12:57 PM, 31st December 2015
About 3 years ago

Try Virgin Media for a competitive quote? 0800 408 0088
new.developments@virginmedia.co.uk. If you give Openreach the impression that you will only be making a Virgin cable connection (assuming that option is available in your area), they may decide to cut their prices.

If you go for underground, you will obviously save costs if you dig your trench and install the ducting at the same time as any trench needed for other utilities. You can even share trenches provided the ducting and piping are set at different depths - though there may be interference issues for electrical cable and telecoms together. The telecoms firm should provide the ducting for free and are pretty quick off the mark with deliveries.

But why do you even need to install the cable yourself? When I arranged telecoms connections for two new houses, all I did was install the underground ducting on my land, and the utility provider (Virgin) charged me nothing to dig the hole on the streetside so they could find their main, add a spur point, and install the access cover. We then left a drawstring running from their side down my pipe all the way through to the main supply point inside the house (under the stairs, where the router would be located), but we didn't actually install the cable from the street to the house. This was left until the new owner of the house decided whether to use BT or Virgin: their installer then used the drawstring to pull through the cable, at the new owner's cost for a normal domestic new connection.

For BT, Openreach supplied the ducting pipe for free. I paid to dig a trench and install the ducting up to what they felt was the best connection point (an existing telegraph pole holding overhead lines to neighbouring houses). I left a drawstring in place, so when the BT engineer came to install the new owner's new cable, he simply spliced a connection next to the telegraph pole, I showed him where the end of the ducting was, and he pulled the new cable using the drawstring through to the house.
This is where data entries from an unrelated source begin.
Computed values

Mn3Ni5 (Cmmm, No. 65) was studied in r2SCAN, where its mean on site force constant (Mn) equals 160 N/m and its mean on site force constant (Ni) equals 150 N/m.

Within r2SCAN+U and HSE06, MgMn4O8 (Pc, No. 7) is found to have a highest polar longitudinal frequency of 725 cm-1.

Positive charge carriers (holes) in Mg2ZnWN4 (I-42m, No. 121) was studied in HSE06 + spin-orbit coupling, where its Seebeck coefficient at 600 K (doping 1e+18 per cm³) equals 773 μV/K, its Seebeck coefficient at 600 K (doping 1e+19 per cm³) equals 574 μV/K, its Seebeck coefficient at 600 K (doping 1e+20 per cm³) equals 377 μV/K and its Seebeck coefficient at 600 K (doping 1e+21 per cm³) equals 188 μV/K.

Within r2SCAN, alpha-cristobalite SiO2 (P41212) is found to have a rms displacement at 298 K (Si, c) of 0.088 Å, a rms displacement at 298 K (Si, perpendicular to c) of 0.086 Å, a rms displacement at 298 K (O, c) of 0.116 Å and a rms displacement at 298 K (O, perpendicular to c) of 0.130 Å.

Within r2SCAN, Zr2Ga3 (Fdd2, No. 43) is found to have a resistivity at 300 K (a) of 43 μΩ cm, a resistivity at 300 K (b) of 63 μΩ cm and a resistivity at 300 K (c) of 27 μΩ cm.

LiClO4·3H2O (P63mc, No. 186) was studied in r2SCAN+rVV10, where its switching barrier upper bound equals 298 meV/atom, its polar well depth upper bound equals 298 meV/atom, its ideal switching field upper bound equals 209 MV/cm and its non-polar reference's energy above the crystal equals 298 meV/atom.

Within PBEsol + spin-orbit coupling, NiIrZn2 (P4/mmm, No. 123) is found to have a resistivity at 300 K (a) of 5.4 μΩ cm and a resistivity at 300 K (c) of 7.8 μΩ cm.

BiInO3 (Pcca, No. 54) was studied in r2SCAN (remark: has imaginary modes; without LO-TO splitting), where its highest zone-center phonon equals 650 cm⁻¹.

Fe6Si2B (P-62m, No. 189) was studied in r2SCAN, where its mean phonon frequency (Fe) equals 222 cm-1, its mean phonon frequency (Si) equals 337 cm-1 and its mean phonon frequency (B) equals 488 cm-1.

Within r2SCAN, Ba2Mn3Sb2O2 (I4/mmm) (remark: has imaginary modes) is found to have a most imaginary phonon frequency of -179 cm-1.

Within r2SCAN+U, SrLaMnTaO6 (Pc, No. 7) is found to have a nearest neighbours (Ta–O) of 1.97 Å, a nearest neighbours (Mn–O) of 2.17 Å, a nearest neighbours (La–O) of 2.39 Å and a nearest neighbours (Sr–O) of 2.49 Å.

Electrons as charge carriers in Na2Cd3(P2O7)2 (P-1, No. 2) was studied in HSE06 + spin-orbit coupling, where its Seebeck coefficient at 900 K (doping 1e+18 per cm³) equals -540 μV/K, its Seebeck coefficient at 900 K (doping 1e+19 per cm³) equals -343 μV/K and its Seebeck coefficient at 900 K (doping 1e+20 per cm³) equals -160 μV/K.

Within HSE06 + spin-orbit coupling, electrons as charge carriers in BaSrCaMgSi2O8 (P3m1, No. 156) is found to have a Seebeck coefficient at 900 K (doping 1e+18 per cm³) of -534 μV/K, a Seebeck coefficient at 900 K (doping 1e+19 per cm³) of -338 μV/K and a Seebeck coefficient at 900 K (doping 1e+20 per cm³) of -162 μV/K.

K8SnSb4 (Fd-3m, No. 227) was studied in r2SCAN+rVV10, where its rms displacement along one axis at 0 K (K) equals 0.069 Å, its rms displacement along one axis at 0 K (Sn) equals 0.041 Å and its rms displacement along one axis at 0 K (Sb) equals 0.045 Å.

Within r2SCAN + spin-orbit coupling, Zn2Sn2Sb3P (C2, No. 5) (remark: The undoped crystal's own electrons and holes change the coefficient by 10 μV/K or more up to 10¹⁹ per cm³ at 600 K and up to 10¹⁹ at 900 K, and the second set's often at heavier doping and lower temperature too. Those values, of which some even have their sign reversed, hang on the gap, and on giving electrons and holes the same relaxation time. r2SCAN usually makes a gap too narrow. HSE06 gives these bands a gap of 0.55 eV) is found to have a undoped Seebeck coefficient (best conducting, 300 K) of 11 μV/K, a undoped Seebeck coefficient (best conducting, 600 K) of -34 μV/K, a undoped Seebeck coefficient (best conducting, 900 K) of -41 μV/K, a undoped Seebeck coefficient (second, 300 K) of -194 μV/K, a undoped Seebeck coefficient (second, 600 K) of -127 μV/K and a undoped Seebeck coefficient (second, 900 K) of -100 μV/K.

Tl2SnF6 (P-3m1, No. 164) was studied in r2SCAN, where its mean on site force constant (Tl) equals 27 N/m, its mean on site force constant (Sn) equals 553 N/m and its mean on site force constant (F) equals 110 N/m.

CaBiCuS3 (P21/m, No. 11) was studied in r2SCAN + spin-orbit coupling (remark: The undoped crystal's own electrons and holes change the coefficient by 10 μV/K or more up to 10¹⁹ per cm³ at 600 K and up to 10²⁰ at 900 K, and the second set's often at heavier doping and lower temperature too. Those values, of which some even have their sign reversed, hang on the gap, and on giving electrons and holes the same relaxation time. r2SCAN usually makes a gap too narrow. HSE06 gives these bands a gap of 1.22 eV), where its undoped Seebeck coefficient with scattering by density of states (300 K) equals -816 μV/K, its undoped Seebeck coefficient with scattering by density of states (600 K) equals -335 μV/K and its undoped Seebeck coefficient with scattering by density of states (900 K) equals -180 μV/K.

Electrons as charge carriers in hexagonal La(OH)3 (P63/m, No. 176) was studied in HSE06 + spin-orbit coupling, where its Seebeck coefficient at 600 K (doping 1e+18 per cm³) equals -519 μV/K, its Seebeck coefficient at 600 K (doping 1e+19 per cm³) equals -323 μV/K, its Seebeck coefficient at 600 K (doping 1e+20 per cm³) equals -143 μV/K and its Seebeck coefficient at 600 K (doping 1e+21 per cm³) equals -36 μV/K.

Within r2SCAN+rVV10, CsErZnSe3 (Cmcm, No. 63) (at 300 K) is found to have a lattice thermal conductivity within one 100 nm grain (a) of 2.1 W/(m K), a lattice thermal conductivity within one 100 nm grain (b) of 0.52 W/(m K) and a lattice thermal conductivity within one 100 nm grain (c) of 1.2 W/(m K).

SnTaO3 (C2, No. 5) was studied in r2SCAN (remark: may be too low, without LO-TO splitting), where its highest phonon frequency equals 802 cm-1.

Ba2ZnWO6 (Fm-3m) (at 600 K) was studied in r2SCAN, where its cubic forces at classical thermal displacements percent of harmonic equals 22, its four phonon percent of heat carrying phonons scattering equals 19 and its tunnelling percent of conductivity equals 20.

Within r2SCAN, IrSi3P2 (P1, No. 1) (remark: signs depend on the cell's orientation) is found to have a piezoelectric strain coefficient (d21) of 0.5 pC/N, a piezoelectric strain coefficient (d22) of -0.1 pC/N, a piezoelectric strain coefficient (d23) of 0.0 pC/N, a piezoelectric strain coefficient (d24) of 0.1 pC/N, a piezoelectric strain coefficient (d25) of -0.2 pC/N and a piezoelectric strain coefficient (d26) of -0.2 pC/N.

Within r2SCAN, BaLa2Ti3O10 (Cmcm, No. 63) is found to have an electronic permittivity of 4.98, an ionic permittivity of 71.6, a refractive index of 2.23, a birefringence of 0.108, a reflectance below the gap of 0.145 and an electronic polarisability of 29.0 Å³ per formula unit.

ZnInGaTe2Se2 (C2, No. 5) was studied in r2SCAN+rVV10, where its mean on site force constant (Zn) equals 88 N/m, its mean on site force constant (In) equals 128 N/m, its mean on site force constant (Ga) equals 142 N/m, its mean on site force constant (Te) equals 117 N/m and its mean on site force constant (Se) equals 118 N/m.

For both Openreach and Virgin, my only costs were the trenchwork and attending the site to show the engineers where the end of the ducting and the drawstrings were.

Colin Dartnell

13:14 PM, 31st December 2015
About 3 years ago

At the moment BT charge £65 if ordered online to install a new line with a package, let the new tenant organise it. If you feel that you should supply the line give them a discount of £65 off the first months rent but if they leave after six months it should be their responsibility for any contract longer than that period.

Binkie

15:25 PM, 1st January 2016
About 3 years ago

Thanks very much to both of you for the feedback. I think installing the ducting only and leaving the rest of the arrangements up to the tenants sound like a great option. Presumably best to check with BT / Virgin where along the boundary we should aim to lead the duct an take it from there. Again, many thanks, this makes a lot of sense.

Ankur Arora

8:30 AM, 2nd January 2016
About 3 years ago

I work with a residential developer in London. We have recently been approached by a company called HyperOptic who have offered to provide all cables and equipment and even pay for labour charges for installation of cables etc upto the flats. They will setup the phone and broadband box in each flat such that the new tenant just have to make a call and the phone and internet will be active within a few hours. Now even BT is offering very similar service and we are considering using both to give tenants the best options.

If you are in London, its worth considering Hyperopic. Otherwise try Virgin as suggested earlier and BT should price match.
cheers

Chris Byways

12:40 PM, 2nd January 2016
About 3 years ago

Reply to the comment left by "Gabriela S" at "01/01/2016 - 15:25":

When going to the cost of installing a duct in a trench, consider putting a complely spare duct in. The cost of doing another trench after surfacing is great. Who knows what new services will be required in the future some can't share ducts for technical or safety. If gas is discontinued in 15 + years, upgraded electric cables might be needed?